Yes, they were, and we know this because the internet probed at the subject mercilessly, almost as soon as the scene aired. And by “the internet” we don’t just mean obscure message boards, but major mainstream publications. It was the ultimate — pardon the pun — burning question.

Now, this isn’t to hand-wring over the nature of inquiry. It’s a valid one, considering Emilia Clarke’s much-publicized decision to stop shedding her clothes after Season 3. Similarly, the regular frustration with the show’s tone-deaf approach to sexual violence is also valid. The showrunners are far from blameless, here. But we need to own up to our end, too. We are the problem, too — just as much as the writers’ inability to understand that there is a viewing demographic beyond straight men or even understand when they are creating a rape scene.

We can’t demand that a show cater to our ideas only when it’s convenient. But when we condemn Game of Thrones for its sexual politics and then proceed to immediately fixate on its nudity — so those were really her tits?! — that’s exactly what we’re doing. This issue at hand is hardly exclusive to Game of Thrones: Thanks to the internet, the line between fans and object of their fan-ly love is thinner than ever. You can talk to the actors who play your favorite characters or the creators who helm your favorite shows on Twitter; you can feel like you’re taking a peek behind the scenes into their lives on Instagram.

But this sense of access has also brought a sense of ownership over the show or movie — or actors — you follow. And the thing about ownership is, we can’t have it both ways: We can’t demand that Game of Thrones be less sexist in one breath, expressing outrage over Sansa’s rape; then in the next, demand to know if we were really seeing Daenerys’s tits. Quick, ask her about it, damn it!

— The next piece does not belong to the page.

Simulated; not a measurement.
{"formula": "BaEuFe2O5", "space_group": "P4/mmm", "property": "Bader charges", "method": {"name": "r²SCAN+U (U = 2.5 eV on Fe), with Bader's analysis of the density", "program": "our DFT code", "known_error": "In our tests on over 100 crystals, our DFT code's and VASP's mean charges of an element differed by 0.01 e in the median, and by about 0.3 e at most, in perchlorates, where our DFT code's match a calculation with all the electrons."}, "notes": ["Sites are numbered by element in the order of the structure's list, and are given only where an element's atoms differ by 0.05 e or more.", "A range is over the atoms of one site, which the magnetic order or its distortion makes unlike.", "A Bader charge is not an oxidation state: in a salt it's usually smaller, and in an alloy it also counts how the atoms share the space.", "Our own script averages the atoms' charges, and gives any maximum of the density on a bond between two like atoms of a non-metal or metalloid to those atoms.", "Electrons between the atoms, as in an electride, count as an atom's unless the density has a maximum there.", "The remaining notes are on the crystal's structure and ground state.", "r²SCAN can make the volume of a compound of divalent Eu 5% too small. It also binds trivalent Eu too weakly, by about 0.6 eV for each Eu atom beyond its usual error, in our test against measurement.", "r²SCAN+U can choose the wrong magnetic order, or give one to a crystal that really has none."], "caution": "The crystal's structure or ground state is in some doubt; see the notes after the results.", "values": {"mean_charges_e": {"Ba": 1.56, "Eu": 1.88, "Fe": 1.67, "O": -1.36}, "charges_of_unlike_sites_e": {"Fe": {"from": 1.65, "to": 1.7}}, "mean_basin_volumes_Å3": {"Ba": 21.5, "Eu": 15.2, "Fe": 9.2, "O": 12.6}}, "structure": {"cell": {"a": 3.954, "c": 7.569}, "sites": [["Ba", "1a", 0, 0, 0], ["Eu", "1b", 0, 0, 0.5], ["Fe", "2h", 0.5, 0.5, 0.2594], ["O", "1c", 0.5, 0.5, 0], ["O", "4i", 0, 0.5, 0.2984]], "relaxed_in": "r²SCAN+U (U = 2.5 eV on Fe)", "starting_structure": "a calculated one from the Materials Project"}, "ground_state": {"method": "r²SCAN+U", "program": "our DFT code", "energy_above_hull_meV_per_atom": 0, "magnetic_order": "antiferromagnetic"}, "notes_on_the_results": {"notes": ["The remaining notes are on the crystal's structure and ground state.", "The lowest calculated mixture of competing phases rests on the fitted energy of Fe, with which that metal's compounds are usually off by 0.1 eV for each of its atoms, and seldom by over 0.3. Alloys and other metal-rich compounds of Fe are left out in r²SCAN+U, and one of them might lower the mixture.", "Its Eu has a moment of about 6 μB, which marks it as trivalent, or nearly so. The real trivalent ion has no moment in its ground state, since its orbital moment, which is left out here, cancels its spin. r²SCAN+U also puts its one empty majority-spin 4f level at or just above the Fermi level, which closes any real gap or makes it far too narrow.", "r²SCAN puts europium's filled 4f states too high, which often closes a gap. In that functional the crystal's electrons nearly fill whole bands, so the real one may well be a semiconductor."]}, "run_times": {"this_property": ["Our DFT code, r²SCAN+U single point with Bader charges (18 atoms, 400 k-points, spin-polarised): 7.9 min on 16 vCPUs (AMD EPYC)."]}}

Now, this doesn’t clear the writers and showrunners from blame; they could certainly stand to improve their approach. So far in Season 6, it seems like they might have finally learned their lesson — the latest episode was pretty damn feminist, with the brothers all ready to give up and the sisters telling them to stop whining and rise to the occasion.

“If we don’t take back the North, we’ll never be safe,” Sansa tells Jon. “I want you to help me, but I’ll do it myself if I have to.”

That was wonderful to see, and it was a long time coming for Sansa’s development — even though it doesn’t excuse the show from using her rape to develop Theon’s character in Season 5. But the conversations around Game of Thrones are as crucial to the show as the story itself. And the next time we talk about whether it has issues with sexism and an overzealous approach to sexual violence, we need to look in the mirror. If we’re immediately wondering, “but were those really her tits?!”, googling for screenshots and invasive interviews, do we really then have grounds to then condemn the show for the way it shows them?